The investigation and study on the characteristics of the flow and wall heat transfer on the squealer tip is of vital importance to the safe and durable operation of a turbine rotor. The numerical model of the blade squealer tip with discrete film cooling holes (round and oval holes) was constructed and validated in this paper. The effects of the radial and axial inclination of oval-holes on aero-thermal performance were systematically investigated, which received little attentions in previous studies. The result shows that the streamline deflection produced by negative inclination structures significantly improves the coverage of film, but the development of the jet vortex leads to an enhancement in leakage flow. The lift-off of film is effectively restrained by positive inclination structures, however, the jet outflow contraction limits the expansion of film coverage.
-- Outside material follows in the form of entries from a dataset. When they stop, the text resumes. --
{"formula": "HfTiVSe6 (hafnium titanium vanadium selenide)", "sg": "Cm", "case": "ε_[010] = +1.5%, uniaxial", "xc": "r²SCAN+D3(BJ)", "net spin moment [μ_B/atom]": 0.1}
{"formula": "Sr2VNbO6", "sg": "C2/m", "case": "spins ferromagnetic", "xc": "vdW-DF", "net spin moment [μ_B/atom]": 0.2}
{"formula": "Sc3TiO (scandium titanium oxide)", "sg": "Pm-3m", "case": "lattice fixed to that of Sc3SnO", "xc": "SCAN", "net spin moment [μ_B/atom]": 0.7}
{"formula": "V-Mn-Fe compound V5MnFe4", "sg": "P4/mmm", "xc": "DFT-PBEsol", "net spin moment [μ_B/atom]": 0.3}
{"formula": "monoclinic FeNbO4", "sg": "P2/c", "case": "-1% biaxial strain in the (001) plane", "xc": "DFT-HSE06", "net spin moment [μ_B/atom]": 0.8}
{"formula": "Co-Pd compound CoPd", "sg": "Pmma", "case": "(001)-plane biaxial strain: +3%, cell clamped out of plane", "xc": "vdW-DF", "net spin moment [μ_B/atom]": 1.1, "measured": "unstrained CoPd (alloy, Fm-3m): saturation moment per atom 1.165 μB (magnetic induction)"}
{"formula": "cubic Laves phase uranium dialuminide", "case": "ε_[001] = +3%, uniaxial", "xc": "optB88-vdW", "net spin moment [μ_B/atom]": 0.8}
{"formula": "Mg2NiGaO6 (magnesium nickel gallium oxide)", "sg": "R3", "xc": "GAM", "net spin moment [μ_B/atom]": 0.1}
{"formula": "Ta3Nb2CrC6", "sg": "P3m1", "case": "-1.5% uniaxial strain along [1-100]", "xc": "DFT-r2SCAN", "net spin moment [μ_B/atom]": 0.2}
{"formula": "BaCoCu2", "sg": "R-3m", "xc": "DFT (LDA)", "net spin moment [μ_B/atom]": 0.3}
{"formula": "FePdS2", "sg": "P-6m2", "case": "-2% uniaxial strain along [0001]", "xc": "OFR2", "net spin moment [μ_B/atom]": 0.3}
{"formula": "Ru-Ir-Co compound Ru4IrCo", "sg": "P3m1", "case": "ε_[11-20] = -2.4%, uniaxial", "xc": "vdW-DF2", "net spin moment [μ_B/atom]": 0.2}
{"formula": "Mn4Pd5", "sg": "I4/mmm", "xc": "HSE03", "remark": "not the ground state", "net spin moment [μ_B/atom]": 2.1}
{"formula": "BiTiF6 (bismuth titanium fluoride)", "sg": "R-3", "case": "ε_[0001] = +0.75%, uniaxial", "xc": "DFT-r2SCAN", "net spin moment [μ_B/atom]": 0.1}
{"formula": "Mg-Mn-Co compound MgMnCo2", "sg": "R-3m", "xc": "DFT-r2SCAN", "remark": "doubtful", "net spin moment [μ_B/atom]": 0.0}
{"formula": "MnPtTe (manganese platinum telluride)", "sg": "R3m", "case": "ε_[1-100] = -1.5%, uniaxial", "xc": "DFT-HSE06", "net spin moment [μ_B/atom]": 0.0}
DFT results

At the r²SCAN level, Cd5TeSe4 (space group I-4m2) shows a bulk modulus of 49 GPa.
According to r2SCAN+D4, Sb3AsTe3 (space group R-3m) has a bulk modulus of 34 GPa.
According to r²SCAN, gallium aluminum telluride (GaAlTe2) (space group P-6m2) has a calculated band gap of 1.10 eV.
At the a hydrogen-like model (on r2SCAN+rVV10's band mass) level, the Cu_{i} defect in silver mercury indium telluride (Ag3Hg2In3Te8) (space group P-4) (remark: a hydrogen-like estimate) shows a defect's donor level, below the conduction-band bottom of 0.01 eV and a defect's deepest level, from the nearer band edge of 0.01 eV.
Computed values

r2SCAN gives Nb3Al2Mo3 (Immm) a density of 7.873 g/cm³, a mean distance to the nearest neighbour of 2.716 Å, a lattice constant a of 3.303 Å, a lattice constant b of 4.428 Å, a lattice constant c of 17.89 Å and a mean distance from the Al site to its 14 nearest neighbours of 2.927 Å.

TASK predicts that Pb₂SnSTe₂ (#139) has a calculated smallest direct gap of 0.980 eV.

r2SCAN gives Pt4CuZn3 (I4/mmm) (-1.5% biaxial strain in the (110) plane) a density of states within about 0.2 eV of the Fermi level of 0.254 states/eV per atom, an energy relative to the unstrained cell of 6.342 meV/atom and a mean in-plane stress, positive in tension of -4.881 GPa.

vdW-DF-C09 gives Pt3CuSn6 (R-3m) a density of states within about 0.2 eV of the Fermi level of 0.349 states/eV per atom.

r2SCAN gives CuAsSe (#11) (remark: doubtful: the cell's symmetry or starting geometry may have kept it from a lower structure) a formation energy of 0.00 eV/atom.

rVV10 predicts that Xe (#229) (+3.6% shear strain between [001] and [110]) (remark: doubtful) has a hole mass (harmonic mean over directions) of 1.173 m_e.

LDA gives hexagonal Ge2Sb2Te5 (P-3m1) (+4.5% shear strain between [1-100] and [0001]) (remark: doubtful: the k-mesh, or the interpolation on it, may be too coarse) a density of states within about 0.2 eV of the Fermi level of 0.118 states/eV per atom.

PBEsol gives GdZrSb (#139) (at 4 GPa) a change in volume of -4.252 %.

HSEsol predicts that HfTiMo₂N₂ (#6) has a density of states within about 0.2 eV of the Fermi level of 0.315 states/eV per atom.

MACE-MPA-0+D3(BJ) (machine-learned potential) gives BiCl₅ (#194) a volume of 31.0 Å³/atom.

SCAN+rVV10 gives W2B3 (Cmcm) a density of states within about 0.2 eV of the Fermi level of 0.359 states/eV per atom.

PBEsol predicts that WTa₅Ag₂ (#115) has a lowest optical phonon at the zone centre (negative if imaginary) of 56.12 cm⁻¹.

TASK predicts that Cu2Sb-type MnAlGe (P4/nmm) (+0.5% uniaxial strain along [100]) has a density of states within about 0.2 eV of the Fermi level of 0.413 states/eV per atom, a spin polarisation near the Fermi level of -28.65 % and a largest spin moment on one atom of 3.153 μB. Experimentally, unstrained MnAlGe (Cu2Sb type, P4/nmm) has an ordered moment of 1.7 μB (for Mn, M(I) site).

M06-SX gives Sc₄TaCd₅ (#123) a calculated band gap of 0.00 eV.

PET-OMat-S (machine-learned potential) gives GaSbO₄ (#12) a volume of 12.9 Å³/atom.

HSE06 predicts that SrAsF (#63) (remark: doubtful: it includes the strain energy of another functional's geometry) has a formation energy of -2.42 eV/atom.

SevenNet-l3i5 (machine-learned potential) gives SnZn5Te6 (P3m1) (remark: without LO-TO splitting) a highest zone-center phonon of 181 cm-1.

SevenNet-l3i5 (machine-learned potential) gives HfRu₃C (#221) (-1.6% biaxial strain in the (110) plane) a volume of 13.5 Å³/atom.

rVV10 gives C8H8BrNO2 (P21) (at 2 GPa) a lowest optical phonon at the zone centre (negative if imaginary) of 35.75 cm⁻¹.

PBEsol gives BaPdRuGe₂ (#119) (on the lattice of CaPdRuGe2) a density of states within about 0.2 eV of the Fermi level of 0.496 states/eV per atom.

revTPSS predicts that Mg₂GeTe₄ (#121) has a formation energy of -0.49 eV/atom.

HSE06 predicts that CaScPb₆ (#123) (remark: doubtful) has a density of states within about 0.2 eV of the Fermi level of 0.493 states/eV per atom.

PBEsol gives KZnP (#187) an elastic constant C33 of 54.62 GPa, an elastic constant C44 of 15.08 GPa, a Poisson's ratio (Hill average) of 0.223, a longitudinal speed of sound in a polycrystal of 4.973 km/s, a transverse speed of sound in a polycrystal of 2.968 km/s and an elastic Debye temperature of 339.9 K.

RPA@r2SCAN predicts that NaCaInF₆ (#143) has a formation energy of -3.25 eV/atom.

r2SCAN gives Sn₂S₃ (#12) a density of 4.506 g/cm³, a mean distance to the nearest neighbour of 2.657 Å, a lattice constant a of 6.570 Å, a lattice constant b of 11.52 Å, a lattice constant c of 6.863 Å and a β of the conventional cell of 108.7 °. Measurements on Sn2S3 (ottemannite, Pnma) find a density of 4.806 g/cm³ (calculated from X-ray cell).

RPA@r2SCAN gives HfWSi₂C₄ (#156) (P3m1 order with 40% unlike pairs) an energy relative to the P3m1 order with 20% unlike pairs of 85.39 meV/atom.

PBEsol predicts that Sr2FeNbO6 (I4/m) (remark: not the ground state) has a formation energy of -2.60 eV/atom.

PBEsol predicts that C14 TiCr₂ (-1% biaxial strain in the (0001) plane) has a density of states within about 0.4 eV of the Fermi level of 0.768 states/eV per atom, an energy relative to the unstrained cell of 2.763 meV/atom and a mean in-plane stress, positive in tension of -3.347 GPa.

r2SCAN+rVV10 predicts that Ba₂TiSnS₆ (#99) (-2.4% biaxial strain in the (001) plane, other dimensions held) has a density of states within about 0.2 eV of the Fermi level of 0.185 states/eV per atom.

PBEsol predicts that antiperovskite Lu₃AlC has a density of states within about 0.2 eV of the Fermi level of 0.216 states/eV per atom.

r2SCAN predicts that Ca3Ti2O7 (Cmc21) (+0.75% biaxial strain in the (001) plane) has a volume of 12.1 Å³/atom.

HSE06 predicts that Be₂SnGePAs₃ (#1) has a calculated smallest direct gap of 1.637 eV.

Besides, the scraping between tip cavity flow and leakage flow is also an important factor to the leakage flow control, which can reduce the momentum of leakage flow. Overall, the negative radial inclination structure achieves the optimal performance of film cooling, whose tip average cooling effectiveness at 0.5 blowing ratio is even 132% higher than that in the round hole reference at 1.5 blowing ratio. The highest relative reduction of leakage flow is obtained by the positive axial inclination structure with 62.79% at the blowing ratio of 1.5.